The hopeful find nourishment in marvels. Eventually John Ashley, the condemned man, makes his way to Chile to work in the copper mines. The root of avarice is the fear of what circumstances might bring. Ashley had tried to live in a manner opposite that of his father who was a miser.
After the crisis and while the boarding house was being started, John Ashley's son Roger, age seventeen, moved to Chicago. In the beginning he was a dishwasher. Quickly he moved through jobs as a hotel clerk and an orderly. Roger met some journalists and resolved to become a newspaper man.
He was starved for food of the spirit. Once he was given a ticket to FIDELIO. After being in Chicago eighteen months he became a reporter. Roger met his sister, the musician of the family, in Chicago. His sister Lily's friend, the Maestro, told Roger that works of art are the only satisfactory productions of civilization.
Roger and his sister hit upon a plan to use their real extravagant middle names and last names in their newspaper work and singing respectively to enable their father to contact them.
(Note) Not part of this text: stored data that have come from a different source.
{"formula": "rock-salt chromium nitride", "sg": "Fm-3m, no. 225", "case": "on the lattice of VN", "xc": "DFT (PBE)", "mean nearest-neighbor separation [Å]": 2.060, "⟨dNN⟩ (Cr site, 6-fold coordination) [Å]": 2.060}
{"formula": "barium monogermanide", "sg": "Cmcm, no. 63", "xc": "DFT (PBE)", "N(E) within ~0.2 eV of EF [states/eV per atom]": 0.340}
{"formula": "Sr2ZrRuO6", "sg": "P4/mmm, no. 123", "case": "at 8 GPa", "xc": "PET-OMat-S (machine-learned potential)", "average volume per atom [A^3/atom]": 12.9}
{"formula": "Fe3Co2Pd", "sg": "Cmmm, no. 65", "xc": "DFT (PBEsol)", "N(E) within ~0.2 eV of EF [states/eV per atom]": 1.031, "spin polarization near EF [%]": -73.42, "largest atomic spin magnetic moment [Bohr magnetons]": 2.893}
{"formula": "TaWC2", "sg": "P4/mmm", "case": "+3.6% biaxial strain in the (100) plane, other dimensions held", "xc": "r2SCAN meta-GGA", "remark": "doubtful", "E_strained − E_unstrained [meV per atom]": 65.83}
{"formula": "SnWO5", "sg": "Cc, no. 9", "case": "-2% uniaxial strain along [010]", "xc": "TPSS", "remark": "doubtful", "orientationally averaged effective hole mass (harmonic average) [m₀]": 7.887}
{"formula": "TiAg", "sg": "P4/nmm, no. 129", "case": "on the lattice of TiCd", "xc": "DFT (PBEsol)", "N(E) within ~0.2 eV of EF [states/eV per atom]": 0.710, "intraband plasma frequency ωp (isotropic average) [eV]": 4.192, "ħω_p,ab [eV]": 4.505, "intraband plasma energy for polarisation parallel to the c axis [eV]": 3.484, "ρ × λ (directional average) [10⁻¹⁶ Ω m²]": 13.75, "basal-plane ρλ [10⁻¹⁶ Ω m²]": 13.36}
{"formula": "InScAlN3", "sg": "P3m1, no. 156", "xc": "BLYP", "orientationally averaged effective hole mass (harmonic average) [m₀]": 0.776}
{"formula": "NaSbTe2", "sg": "R-3m, no. 166", "observed": "NaSbTe2 (alloy, Fm-3m): band gap 0.47 eV", "xc": "HSE06@PBE", "calculated bandgap energy [eV]": 1.18}
{"formula": "HfVH3", "sg": "Cmcm, no. 63", "xc": "optB88-vdW", "magnetic moment [Bohr magnetons per atom]": 0.12}
{"formula": "MgFeCr4O8", "sg": "Imm2, no. 44", "case": "+0.75% uniaxial strain along [100]", "xc": "DFT (PBE)", "lattice parameter a [Å]": 6.016, "length of lattice vector b [Å]": 5.983, "c-axis lattice parameter [Å]": 8.230, "ρ_calc [g/cm³]": 4.666, "mean nearest-neighbor separation [Å]": 1.988, "d_min(Fe–first shell) [Å]": 1.974}
{"formula": "MoTa2VO8", "sg": "Cm, no. 8", "case": "+0.5% biaxial strain in the (001) plane", "xc": "DFT (PBE)", "magnetic moment [Bohr magnetons per atom]": 0.25}
{"formula": "SnSi4C5", "sg": "R3m, no. 160", "case": "+1.6% uniaxial strain along [0001]", "xc": "DFT (PBEsol)", "CBM effective mass [m₀]": 0.33}
{"formula": "tungsten trisulfide", "sg": "Pm-3m, no. 221", "case": "+4.5% biaxial strain in the (001) plane", "xc": "optB88-vdW", "average volume per atom [A^3/atom]": 27.7}
{"formula": "tin ditelluride", "sg": "P63mc, no. 186", "xc": "DFT-LDA", "bulk modulus B0 [GPa]": 54}
{"formula": "HfTi2VO8", "sg": "P2, no. 3", "xc": "PBE+U", "magnetic moment [Bohr magnetons per atom]": 0.08}
{"formula": "In2GaAlSb4", "sg": "Pm, no. 6", "xc": "PET-OMat-S (machine-learned potential)", "ΔHf [eV/atom]": -0.12}
{"formula": "L12 PtFe3", "sg": "Pm-3m", "observed": "volume 14.49 Å³/atom (diffraction)", "xc": "DFT (PBEsol)", "average volume per atom [A^3/atom]": 12.4}
{"formula": "ZrNbMo2N4", "sg": "P2/m, no. 10", "xc": "DFT (PBE)", "N(E) within ~0.2 eV of EF [states/eV per atom]": 0.322}
{"formula": "ferroelectric LiNbO3", "sg": "R3c", "observed": "electronic permittivity 4.5 (single crystal, at 1060 nm, square of refractive index at 1.06 um), refractive index 2.286 (single crystal, n0), size of the birefringence 0.09 (single crystal, at 589 nm)", "xc": "r2SCAN+D3(BJ)", "ε∞ (isotropic average)": 4.902, "static refractive index n(0) averaged over directions": 2.214, "birefringence (ne − no)": -0.057}
{"formula": "delafossite-type copper tantalum nitride", "xc": "DFT (PBEsol)", "orientationally averaged effective hole mass (harmonic average) [m₀]": 0.314}
{"formula": "Hf2ZrTiO8", "sg": "C222", "case": "+3% biaxial strain in the (001) plane", "xc": "DFT (PBEsol)", "remark": "doubtful", "CBM effective mass [m₀]": 0.94}
{"formula": "MoRh3", "sg": "Pm-3m, no. 221", "case": "on the lattice of NbRh3", "xc": "DFT (PBEsol)", "mean nearest-neighbor separation [Å]": 2.719, "⟨dNN⟩ (Mo site, 12-fold coordination) [Å]": 2.719}
{"formula": "C15 HfV2", "sg": "Fd-3m, no. 227", "xc": "RPBE", "N(E) within ~0.2 eV of EF [states/eV per atom]": 2.596}
{"formula": "HfNbZr2S8", "sg": "C222, no. 21", "xc": "DFT (PBEsol)", "average volume per atom [A^3/atom]": 21.3}
{"formula": "KNaGa2O4", "sg": "P1, no. 1", "xc": "r2SCAN+rVV10", "remark": "doubtful: it includes the strain energy of another functional's geometry", "ΔHf [eV/atom]": -2.03}
{"formula": "Nb3Pb", "sg": "Pm-3n, no. 223", "case": "on the lattice of Nb3Al", "xc": "DFT (PBEsol)", "remark": "doubtful: the average over energy may be far from the value at the Fermi level itself, and can even change the other way", "N(E) within ~0.2 eV of EF [states/eV per atom]": 1.277}
{"formula": "As2AlB3N6", "sg": "P3m1, no. 156", "xc": "r2SCAN+D3(BJ)", "N(E) within ~0.4 eV of EF [states/eV per atom]": 0.169}
{"formula": "Ni6BSi2", "sg": "P-62m", "case": "+1% biaxial strain in the (0001) plane", "observed": "unstrained Ni6BSi2 (P-62m): volume 10.38 Å³/atom (diffraction)", "xc": "SevenNet-0 (machine-learned potential)", "average volume per atom [A^3/atom]": 10.3}
{"formula": "SiGeO4", "sg": "I41md", "case": "+2% uniaxial strain along [001]", "xc": "r2SCAN meta-GGA", "calculated minimum direct energy gap [eV]": 3.781}
{"formula": "CoNiCuAl3", "sg": "Cmcm, no. 63", "case": "at 6 GPa", "xc": "r2SCAN+rVV10", "N(E) within ~0.4 eV of EF [states/eV per atom]": 0.451}
{"formula": "WMoN2", "sg": "C2/m, no. 12", "case": "-1% uniaxial strain along [010]", "xc": "DFT (PBE)", "distance from tungsten to the furthest atom in its first coordination sphere [Å]": 2.197, "average transverse strain [%]": 0.247}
First-principles data

[DFT-r2SCAN] TiNb2TaSi4 in Pmm2 (remark: doubtful: it relaxed to a cell whose proportions differ from the given one's by over 8%): density of states within about 0.2 eV of the Fermi level = 0.451 states/eV per atom
[DFT (LDA)] MnNi7 in Fm-3m, at 4 GPa: density of states within about 0.2 eV of the Fermi level = 1.480 states/eV per atom, spin polarisation near the Fermi level = -38.41 %, largest spin moment on one atom = 2.784 μB
[DFT-r2SCAN] UCoSb in F-43m (remark: doubtful): density of states within about 0.2 eV of the Fermi level = 2.158 states/eV per atom, mean Fermi velocity = 0.576 10⁵ m/s, spin polarisation near the Fermi level = 99.14 %, largest spin moment on one atom = 2.342 μB
[optPBE-vdW] Ti2NbCo3 in Amm2, at 10 GPa: density of states within about 0.2 eV of the Fermi level = 1.343 states/eV per atom, spin polarisation near the Fermi level = -20.61 %, largest spin moment on one atom = 0.801 μB
[DFT-r2SCAN] Ca2Li4Zn3Ga in P-4m2 (remark: doubtful): density of states within about 0.2 eV of the Fermi level = 0.474 states/eV per atom
[DFT-r2SCAN] Sr2HfNiO6 in P4/mmm, -1.5% biaxial strain in the (110) plane (remark: doubtful: the average over energy may be far from the value at the Fermi level itself, and can even change the other way): density of states within about 0.2 eV of the Fermi level = 0.400 states/eV per atom
[DFT (LDA)] arsenic monosulfide (AsS) in Fm-3m, at 4.5 GPa: density of states within about 0.2 eV of the Fermi level = 0.568 states/eV per atom, mean Fermi velocity = 12.42 10⁵ m/s
[DFT-r2SCAN] La5N4As in Immm: density of states within about 0.2 eV of the Fermi level = 0.061 states/eV per atom
[DFT-r2SCAN] YWF6 in Fm-3m, -0.5% biaxial strain in the (001) plane: density of states within about 0.2 eV of the Fermi level = 1.698 states/eV per atom, energy relative to the unstrained cell = 0.951 meV/atom, mean in-plane stress, positive in tension = -1.302 GPa
[PBEsol+D3(BJ)-ATM] γ-TiCu in P4/nmm, +0.75% shear strain between [001] and [100]: density of states within about 0.2 eV of the Fermi level = 0.580 states/eV per atom, mean Fermi velocity = 4.047 10⁵ m/s, energy relative to the unstrained cell = 0.254 meV/atom, shear stress = 0.810 GPa
[OFR2] ThCu2Sb2 in P-3m1, +0.75% biaxial strain in the (0001) plane: density of states within about 0.2 eV of the Fermi level = 0.105 states/eV per atom, energy relative to the unstrained cell = 1.303 meV/atom, mean in-plane stress, positive in tension = 1.438 GPa
[MS-B86bl] Hf3Zr2N4 in C2/m, at 5 GPa: density of states within about 0.2 eV of the Fermi level = 0.346 states/eV per atom
[DFT-r2SCAN] Ta3MoSi2 in Fmm2: density of states within about 0.2 eV of the Fermi level = 0.726 states/eV per atom
[DFT-HSE06] Ca3Y in P4/nmm: density of states within about 0.2 eV of the Fermi level = 0.875 states/eV per atom
[DFT-PBEsol] Nb4Ga3 in P6/mmm, +0.5% uniaxial strain along [1-100]: density of states within about 0.2 eV of the Fermi level = 0.844 states/eV per atom, energy relative to the unstrained cell = 0.205 meV/atom, uniaxial stress, positive in tension = 0.977 GPa
[DFT-PBEsol] Zr4TaC5 in I4/m: density of states within about 0.2 eV of the Fermi level = 0.207 states/eV per atom, shear modulus (Hill average) = 190.1 GPa, Young's modulus (Hill average) = 457.7 GPa, elastic constant C11 = 535.1 GPa, elastic constant C12 = 129.6 GPa, elastic constant C13 = 110.6 GPa
[BLYP] NiCuPt in Imma, at 4.5 GPa: density of states within about 0.2 eV of the Fermi level = 1.200 states/eV per atom, spin polarisation near the Fermi level = -57.76 %, largest spin moment on one atom = 0.450 μB
[SOGGA] Sc2GaSb in Cmcm: density of states within about 0.2 eV of the Fermi level = 0.510 states/eV per atom
[DFT (LDA)] ZrCoZn5 in P4/mmm: density of states within about 0.2 eV of the Fermi level = 0.700 states/eV per atom
[HSE03] MoSnO2 in P3m1: density of states within about 0.2 eV of the Fermi level = 0.323 states/eV per atom, mean Fermi velocity = 6.581 10⁵ m/s
[DFT-PBEsol] Y2ScInSb4 in I-4m2: density of states within about 0.2 eV of the Fermi level = 0.362 states/eV per atom
[DFT-r2SCAN] CuGePSe in R3m, +1.5% biaxial strain in the (10-10) plane, other dimensions held: density of states within about 0.2 eV of the Fermi level = 0.142 states/eV per atom, energy relative to the unstrained cell = 4.784 meV/atom, mean in-plane stress, positive in tension = 2.639 GPa
[DFT-PBEsol] MgZrPd2 in P63/mmc: density of states within about 0.2 eV of the Fermi level = 0.648 states/eV per atom, shear modulus (Hill average) = 41.28 GPa, Young's modulus (Hill average) = 112.2 GPa, energy relative to the Fm-3m structure = 43.67 meV/atom, Poisson's ratio (Hill average) = 0.358, longitudinal speed of sound in a polycrystal = 4.902 km/s
[WC] Cu8Ga in I4/mmm, +1% uniaxial strain along [001]: density of states within about 0.2 eV of the Fermi level = 0.320 states/eV per atom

John Ashley had gone to engineering school in Hoboken. He met his wife Beata Kellerman there. Beata had been formed by her parents' best principles, but her parents did not recognize them. All young people secrete idealism.
In the end the child who started the boarding house and saved the family broke down and ended up in the poor house. Everyone else was successful and the mystery of the murder of the general manager was solved.
Thornton Wilder employs many myths drawn from history of the settlement of the west, including the settlement by unusual religious communities. This work resembles the novels of Willa Cather. It is excellent.